WORK INSTRUCTION 1. Using the Bareburger review below, explain how the restaurant gets street cred for independent spirits even though there is a little bit of chain-ness to it. Keep the explanation to one to three sentences.
WORK INSTRUCTION 2. According to the Bareburger review, what kind of buns can the gluten people get?

PAGE EXTRACT.
----------------------------------------
Sure, there’s a little bit of chain-ness to the new Short North burger barn. The chairs and tables have a sturdy suburban accent to them, for example. But the big salvaged Yankee Trader sign that hangs proudly on one wall gives Bareburger street cred for independent spirits.

The rumors are true, the burgers are a little pricey, but not painfully so. And for the price, you get an obsessively obsessive good-for-you eating experience. The origin and composition of all the meats are listed. Same with the breads and the condiments. And the restaurant uses concrete, unambiguous terms like “non-gmo” and “cage-free”. Even the hot dogs on the kiddie menu are uncured and organic.

Whatever an organic hotdog is.

Back to the healthy angle: everything is good-for-you in the non-chemically sense. And the gluten people can get rice buns. That said: if you define “healthy” as involving low-fat or low-sugar: be prepared to see milk shakes on the menu.
----------------------------------------
DATA.
Within r²SCAN+rVV10, the etch step (*O)3Si(CH3) + H2O(g) → (*O)3Si(OH) + CH4(g) (H2O replacing CH3) on amorphous SiO2 with 4.1 Si-CH3 per nm² (at the Si that starts bonded to O at 1.61, O at 1.64, O at 1.66 and C at 1.84 Å, whose 1.84 Å bond breaks, 1.45 nm² cell) (remark: may include the release of crowding strain; one patch of a glass that a learned potential made; one site of one small amorphous model) is found to have a slab HOMO energy vs. vacuum after reaction, with any gas-phase product removed of -7.10 eV, a position of the slab's lowest empty electronic level after the step and loss of any gaseous product (vacuum level set to zero) of -1.11 eV and a change in outward dipole moment per cell after the reaction step and removal of any gaseous product, relative to the surface before the step of 0.01 e Å.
----------------------------------------
WRITTEN ANSWER 1. The chairs and tables have a sturdy suburban accent, which is an example of the chain-ness. The big salvaged Yankee Trader sign hanging proudly on one wall is what gives Bareburger street cred for independent spirits.

WRITTEN ANSWER 2. Rice buns.